Trade paperback, 296 pagesAcquired October 2012
Published 1996 (originally 1882)
Read January 2013
by Thomas Hardy
Most of the major Victorian novelists, as I am fond of pointing out, wrote one scientist novel: Dickens, Eliot, Gaskell, Collins, Kingsley, Trollope. Thomas Hardy, I am even fonder of pointing out, wrote three. Two on a Tower, his 1882 astronomer romance, was the middle one, following his 1872 geologist romance A Pair of Blue Eyes and preceding his 1887 amateur naturalist romance The Woodlanders. If we were to trace a trajectory of Hardy's opinions on science as way of seeing across them (a somewhat risky critical move, perhaps), we see that Hardy grows more pessimistic across the fifteen years (as Hardy seemingly did about everything).

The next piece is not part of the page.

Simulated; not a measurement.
{"formula": "GaSb", "space_group": "F-43m", "property": "point defect", "of": {"defect": "interstitial H"}, "method": {"name": "r²SCAN+rVV10 supercell at one k-point, searched from several starting structures in PBEsol, corrected for its size, and set against HSE06's band edges, with the energies of the states that are stable or nearly so from a larger supercell of 128 atoms", "program": "VASP 6.6.1, with our DFT code for the band edges and the permittivity, and pydefect 0.10.1 for the correction", "known_error": "Hydrogen's levels were 0.07 eV from measured ones on average in eight semiconductors; formation energies were 0.5 eV off for Schottky and Frenkel pairs, nearly all in halides, and a like calculation of neutral oxygen vacancies was 0.8 eV off; those tests had no larger supercell."}, "notes": ["H₂ is taken as no richer than at 1000 K and 1 bar, and all else is at 0 K.", "Only the nearest neighbours are listed, so longer bonds may be left out.", "The remaining notes are on the crystal's structure and ground state.", "Without spin–orbit coupling, a narrow gap in r²SCAN+rVV10 of a compound of Sb, Te, Hg or Tl can be too wide as well as too narrow.", "With spin–orbit coupling a gap in r²SCAN+rVV10 is usually too narrow, so it needn't be nearer the real one than the gap without."], "structure": {"cell": {"a": 6.104}, "sites": [["Ga", "4a", 0, 0, 0], ["Sb", "4c", 0.25, 0.25, 0.25]], "relaxed_in": "r²SCAN+rVV10", "starting_structure": "a calculated one from the Materials Project"}, "values": {"host_band_gap_eV": 0.87, "stable_charges": [1, -1], "transition_levels": [{"charges": "+1/-1", "above_valence_band_eV": 0.37, "below_conduction_band_eV": 0.51}], "formation_energy_with_fermi_level_at_valence_band_top_eV": {"+1": 1.7, "0": 2.36, "-1": 2.44}, "formation_energy_with_fermi_level_in_mid_gap_eV": 2.0, "growth_for_these_energies": {"favours_the_defect": "most", "chemical_potentials_from_elements_at_0_K_eV": {"H": -0.71}, "in_equilibrium_with": ["H₂ gas at 1000 K and 1 bar"]}, "capture_of_a_carrier": {"charge_before": 0, "captures": "hole", "zero_phonon_line_eV": 0.66, "relaxation_energy_eV": 0.33, "mean_phonon_energy_meV": 123, "huang_rhys_factor": null, "classical_barrier_to_nonradiative_capture_eV": 0.08, "emission_peak_if_radiative_eV": null, "emission_width_at_300_K_eV": null}}, "ground_state": {"method": "r²SCAN+rVV10", "program": "our DFT code", "energy_above_hull_meV_per_atom": 0, "magnetic_order": "none"}, "notes_on_the_results": {"notes": ["Charges from +1 to −1 were calculated, in a supercell of 54 atoms whose images lie 12.9 Å apart. There, at one mean-value k-point, away from Γ, VASP relaxed twelve defect structures with PBEsol, and then, with r²SCAN+rVV10, the best at each charge that the defect held. A relaxation stops, often at its first step in the second functional, once it is predicted to gain under 4 meV more in the first or 8 meV in the second, and that gain is counted. One that runs out of steps may have up to 50 meV left. The size correction (after Kumagai and Oba) uses a static permittivity of 16.2. Across a direct gap of only 0.52 eV that permittivity may be too large, and so the correction too small.", "Aligned by the mean electrostatic potential, HSE06's valence-band top lies 0.14 eV below r²SCAN+rVV10's, and its conduction-band bottom 0.23 eV above r²SCAN+rVV10's, whose gap is 0.50 eV with the supercell's settings. These values leave out spin–orbit coupling, which narrows the ground state's gap by 0.22 eV. Unless it is said below, a deep level stays put while those edges move, so its depth changes by that edge's shift.", "With r²SCAN+rVV10, VASP also relaxed the states that are stable or nearly so in a larger supercell, of 128 atoms whose images lie 17.3 Å apart, and corrected them likewise. That changed their energies by +0.04 eV at +1, +0.01 eV at 0 and +0.03 eV at −1. The results include those changes, while the structures, the relaxation that follows a capture and any other state's energy are the first cell's. Counting from the valence-band top, the first cell alone gave (+1/−1) at 0.37 eV.", "The level (+1/−1) takes more than one electron at once (negative U), and there the charge 0 lies 0.29 eV higher.", "At a charge of +1, it has 1 Sb at 1.74 Å and 1 Ga at 1.76 Å. At a charge of −1, it has 1 Ga at 1.63 Å, and one Ga atom has moved 1.0 Å towards it.", "At a charge of 0 the defect can capture a hole from the valence-band top, which frees 0.66 eV. The atoms then move, by 4.7 amu^½ Å in mass-weighted distance, and give 0.33 eV to phonons, so the emission peaks at 0.33 eV. Of that relaxation, 0.02 eV is the correction for the cell's size, mostly for the ions' polarisation beyond it. The motion and its forces are only those within the cell. By the forces that set off that motion, the phonons' mean energy is 123 meV, and so the Huang–Rhys factor is 2.7. That makes the band 0.47 eV wide at half its height in the cold, and 0.48 eV at 300 K. The two states' parabolas cross 0.08 eV up, which is the classical barrier to capture without light. Any error in HSE06's gap passes into these energies. This capture is at the level (+1/0), 0.66 eV above the valence-band top and 0.21 eV below the conduction-band bottom. That isn't among the levels above, since the state at a charge of 0 misses being stable by 0.29 eV where it comes nearest. In that state, with one unpaired electron and 65% of the atoms' spin on one Sb and one Ga, it has 1 Ga at 1.60 Å. Stiff modes rule the phonons' mean energy, and far softer ones the atoms' motion, so that Huang–Rhys factor can't be trusted. By these energies so much of what the capture frees goes to phonons that it would hardly give light, so its peak and width are only for information. In our tests in GaN, this method's emission peaks were 0.15 to 0.9 eV too low."]}, "run_times": {"this_property": ["Our DFT code, r²SCAN single point, 2 runs (2 atoms): 3 s (6×6×6 k-mesh) and 4 s (9×9×9 k-mesh) on 4 vCPUs (AMD EPYC).", "Our DFT code, r²SCAN single point with band energies, 3 runs (2 atoms, 7×7×7 k-mesh): from 3 s (bands at 9 k-points) to 5 s (bands at 83 k-points) on 4 vCPUs (AMD EPYC), summing to 12 s.", "Our DFT code, HSE06 single point with band energies (2 atoms, 7×7×7 k-mesh, bands at 3 k-points): 19 s on 16 vCPUs (AMD EPYC).", "Our DFT code, r²SCAN DFPT Γ-point phonons, permittivity and Born charges with their ground state (2 atoms, 9×9×9 k-mesh, 9×9×9 k-mesh for the density and further k-points of its own for the field's response): 13 s on 4 vCPUs (AMD EPYC).", "pydefect, finite-size charge corrections, 16 runs: 2 s each on 4 vCPUs (AMD EPYC), summing to 32 s.", "Its runs, timed or not, include those on the perfect crystal, and any on an element, but not those behind its hull of competing phases."]}}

While science is largely incidental in A Pair of Blue Eyes and while the scientist in The Woodlanders is a monster, Two on a Tower is somewhere in between in its depiction of a romance between Swithin St. Cleeve, the young astronomer, and Lady Viviette Constantine, an older married woman. Swithin finds beauty in the stars, but his elevated vision struggles to see Viviette's beauty on Earth-- even though she sees his quite clearly. Then, when he does shift his perception in order to see her, he loses sight of the stars that gave him so much wonder. And this being Hardy, nothing can ever work out correctly. This is my favorite of Hardy's three scientist novels: you really want this romance to work out, but know it never can, and there's beautiful imagery and some great ideas. The universe is unforgiving, and so is Thomas Hardy.